But blessed are those who trust in the Lord and have made the Lord their hope and confidence. They are like trees planted along a riverbank, with roots that reach deep into the water. Such trees are not bothered by the heat or worried by long months of drought. Their leaves stay green, and they never stop producing fruit. (Jeremiah 17:7,8, NLT)
As I was reading through my Bible today, my eyes came across these verses that I had highlighted. It was one of those times that I knew God was speaking directly to me.
Right now I am in a time in my life where it would be easy to live in constant fear and anxiety, where it would be easy to question why God seems so silent in response to my prayers for either clients or a job... a way to support my family.
Most of the time I feel a peace, although at times my body betrays me and I wake up with really sore front teeth where my tongue has been pressing against them all night as stress manifests itself during my sleep. (Weird, I know. Unlike you "normal" people who grind your teeth at night, this is what I do instead.) Or I realize during the day that the muscles in my neck and shoulders are screaming from being tensed up for so many hours. (See, I am normal!)
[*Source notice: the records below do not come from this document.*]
Relaxed structures: CaMg14Zr

One point defect at a time was put into CaMg14Zr: Mg vacancy (site 1 of 5); Zr-on-Mg antisite (site 4 of 5); O interstitial. The perfect cell has 32 atoms. Its lattice was held, and the atoms relaxed.

A neutral Mg vacancy (site 1 of 5) in CaMg14Zr (P4/mmm), 32-atom cell, relaxed in r2SCAN:
{"group": "I4/mmm", "cell": {"a": 9.189, "c": 17.775}, "sites": [["Ca", "4e", 0, 0, 0.2444], ["Mg", "2a", 0, 0, 0], ["Mg", "4c", 0, 0.5, 0], ["Mg", "8f", 0.25, 0.25, 0.25], ["Mg", "8h", 0.2489, 0.2489, 0.5], ["Mg", "16n", 0, 0.2542, 0.3773], ["Mg", "16n", 0, 0.2645, 0.1213], ["Zr", "4d", 0, 0.5, 0.25]]}

A neutral Mg vacancy (site 1 of 5) in CaMg14Zr (P4/mmm), 32-atom cell, relaxed in PBEsol:
{"group": "I4/mmm", "cell": {"a": 9.098, "c": 17.92}, "sites": [["Ca", "4e", 0, 0, 0.2444], ["Mg", "2a", 0, 0, 0], ["Mg", "4c", 0, 0.5, 0], ["Mg", "8f", 0.25, 0.25, 0.25], ["Mg", "8h", 0.2465, 0.2465, 0.5], ["Mg", "16n", 0, 0.254, 0.3757], ["Mg", "16n", 0, 0.2642, 0.1221], ["Zr", "4d", 0, 0.5, 0.25]]}

A neutral Zr-on-Mg antisite (site 4 of 5) in CaMg14Zr (P4/mmm), 32-atom cell, relaxed in r2SCAN:
{"group": "Fmmm", "cell": {"a": 12.995, "b": 12.995, "c": 17.775}, "sites": [["Ca", "8h", 0, 0.2481, 0], ["Mg", "4a", 0, 0, 0], ["Mg", "8c", 0, 0.25, 0.25], ["Mg", "8d", 0.25, 0, 0.25], ["Mg", "8e", 0.25, 0.25, 0], ["Mg", "8f", 0.25, 0.25, 0.25], ["Mg", "8i", 0, 0, 0.2524], ["Mg", "32p", 0.1275, 0.1208, 0.373], ["Mg", "32p", 0.1299, 0.1199, 0.1291], ["Zr", "4b", 0, 0, 0.5], ["Zr", "8g", 0.2468, 0, 0.5]]}

A neutral Zr-on-Mg antisite (site 4 of 5) in CaMg14Zr (P4/mmm), 32-atom cell, relaxed in PBEsol:
{"group": "Fmmm", "cell": {"a": 12.867, "b": 12.867, "c": 17.92}, "sites": [["Ca", "8h", 0, 0.2485, 0], ["Mg", "4a", 0, 0, 0], ["Mg", "8c", 0, 0.25, 0.25], ["Mg", "8d", 0.25, 0, 0.25], ["Mg", "8e", 0.25, 0.25, 0], ["Mg", "8f", 0.25, 0.25, 0.25], ["Mg", "8i", 0, 0, 0.2509], ["Mg", "32p", 0.1265, 0.1206, 0.374], ["Mg", "32p", 0.1306, 0.1202, 0.1274], ["Zr", "4b", 0, 0, 0.5], ["Zr", "8g", 0.245, 0, 0.5]]}

A neutral O interstitial in CaMg14Zr (P4/mmm), 32-atom cell, relaxed in r2SCAN:
{"group": "Imm2", "cell": {"a": 9.189, "b": 17.775, "c": 9.189}, "sites": [["Ca", "2a", 0, 0, 0.0019], ["Ca", "2b", 0, 0.5, 0.9976], ["Mg", "4c", 0.2489, 0.5, 0.7522], ["Mg", "4c", 0.249, 0, 0.7488], ["Mg", "4d", 0, 0.1271, 0.2596], ["Mg", "4d", 0, 0.1278, 0.74], ["Mg", "4d", 0, 0.2506, 0.501], ["Mg", "4d", 0, 0.251, 0.9997], ["Mg", "4d", 0, 0.3711, 0.2584], ["Mg", "4d", 0, 0.3739, 0.743], ["Mg", "8e", 0.2394, 0.1289, 0.5031], ["Mg", "8e", 0.2411, 0.3714, 0.4964], ["Mg", "8e", 0.248, 0.252, 0.7496], ["O", "2b", 0, 0.5, 0.7459], ["Zr", "2a", 0, 0, 0.499], ["Zr", "2b", 0, 0.5, 0.5033]]}

A neutral O interstitial in CaMg14Zr (P4/mmm), 32-atom cell, relaxed in PBEsol:
{"group": "Imm2", "cell": {"a": 9.098, "b": 17.92, "c": 9.098}, "sites": [["Ca", "2a", 0, 0, 0.0012], ["Ca", "2b", 0, 0.5, 0.9968], ["Mg", "4c", 0.2491, 0, 0.7489], ["Mg", "4c", 0.2491, 0, 0.2523], ["Mg", "4d", 0, 0.1259, 0.259], ["Mg", "4d", 0, 0.1266, 0.7399], ["Mg", "4d", 0, 0.2504, 0.5003], ["Mg", "4d", 0, 0.2506, 0.0007], ["Mg", "4d", 0, 0.3729, 0.2585], ["Mg", "4d", 0, 0.3732, 0.7435], ["Mg", "8e", 0.2399, 0.1276, 0.502], ["Mg", "8e", 0.2415, 0.3726, 0.4977], ["Mg", "8e", 0.2486, 0.2511, 0.7496], ["O", "2b", 0, 0.5, 0.7454], ["Zr", "2a", 0, 0, 0.4987], ["Zr", "2b", 0, 0.5, 0.5045]]}
Relaxed structures: InAl5P2Bi4

In InAl5P2Bi4, a fraction x of the Bi atoms was replaced by As. Every composition used one cell of 24 atoms with 8 of these sites, and the atoms and the lattice relaxed.

InAl5P2Bi4 (P1), relaxed in PBEsol (VASP):
24
Lattice="0.0016 -8.6062 -0.0024 9.4236 2.1497 -0.0352 -2.0167 4.3058 8.439" pbc="T T T"
Bi 4.505 -6.453 1.011
Bi 4.504 -2.15 1.012
Al 6.104 -4.302 1.647
Al 6.104 0.001 1.648
Bi 0.86 -4.302 2.451
Bi 0.859 0.001 2.452
Al 2.432 -6.453 2.75
Al 2.431 -2.15 2.751
P 7.069 -4.302 3.885
P 7.068 0.001 3.887
Al 8.275 -2.15 4.307
Al 8.274 2.153 4.308
Bi 3.275 -2.16 5.252
Bi 3.274 2.143 5.253
In 5.068 -4.311 5.503
In 5.068 -0.008 5.504
P -0.075 -4.299 6.574
P -0.076 0.004 6.575
Al 1.165 -2.148 6.949
Al 1.165 2.156 6.951
Bi 6.049 0.003 8.148
Bi 6.048 4.306 8.149
Al -1.781 -4.298 8.251
Al -1.782 0.005 8.252

InAl5P2As4 (P1), relaxed in PBEsol (VASP):
24
Lattice="0.0005 -8.0256 -0.0011 8.7441 2.0059 -0.0079 -1.8484 4.014 7.8146" pbc="T T T"
As 4.16 -6.019 0.965
As 4.16 -2.007 0.965
Al 5.561 -4.013 1.349
Al 5.561 0 1.349
As 0.923 -4.012 2.271
As 0.923 0.001 2.272
Al 2.288 -6.019 2.562
Al 2.288 -2.006 2.562
P 6.552 -4.013 3.523
P 6.552 0 3.524
Al -0.92 -4.012 3.919
Al -0.92 0.001 3.92
As 3.046 -2.006 4.858
As 3.046 2.007 4.858
In 4.628 -4.013 5.177
In 4.628 0 5.178
P -0.044 -4.012 6.173
P -0.045 0.001 6.174
Al 1.257 -2.006 6.519
Al 1.257 2.007 6.519
As 5.584 0.001 7.582
As 5.584 4.013 7.583
Al -1.788 0.001 7.8
Al -1.788 4.014 7.801
Relaxed structures: Au3AgIn3Sb2

The Ag and Sb atoms of Au3AgIn3Sb2 were arranged in different patterns on the sites that they share. All patterns used one cell of 18 atoms with 6 of these sites, and the atoms and the lattice relaxed.

Au3AgIn3Sb2 (F222), relaxed in r2SCAN:
{"group": "F222", "cell": {"a": 6.638, "b": 6.642, "c": 19.634}, "sites": [["Ag", "4c", 0.25, 0.25, 0.25], ["Au", "4a", 0, 0, 0], ["Au", "8g", 0, 0, 0.3312], ["In", "4d", 0.25, 0.25, 0.75], ["In", "8h", 0.25, 0.25, 0.0926], ["Sb", "8h", 0.25, 0.25, 0.5818]]}

Au3AgIn3Sb2 (F222), relaxed in PBEsol:
{"group": "F222", "cell": {"a": 6.609, "b": 6.611, "c": 19.347}, "sites": [["Ag", "4d", 0.25, 0.25, 0.75], ["Au", "4a", 0, 0, 0], ["Au", "8g", 0, 0, 0.3313], ["In", "4c", 0.25, 0.25, 0.25], ["In", "8h", 0.25, 0.25, 0.5926], ["Sb", "8h", 0.25, 0.25, 0.082]]}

God doesn't expect me to be anything less than human. He understands the more difficult feelings that I struggle with. After all, He created those feelings. However, He also expects me to trust Him. And that trust is ultimately manifested in the fruit that is displayed when I am in the midst of a drought. (I think this qualifies as a drought!)
My main focus has to be Him. My roots have to go down deep. That's where I find the water that I need.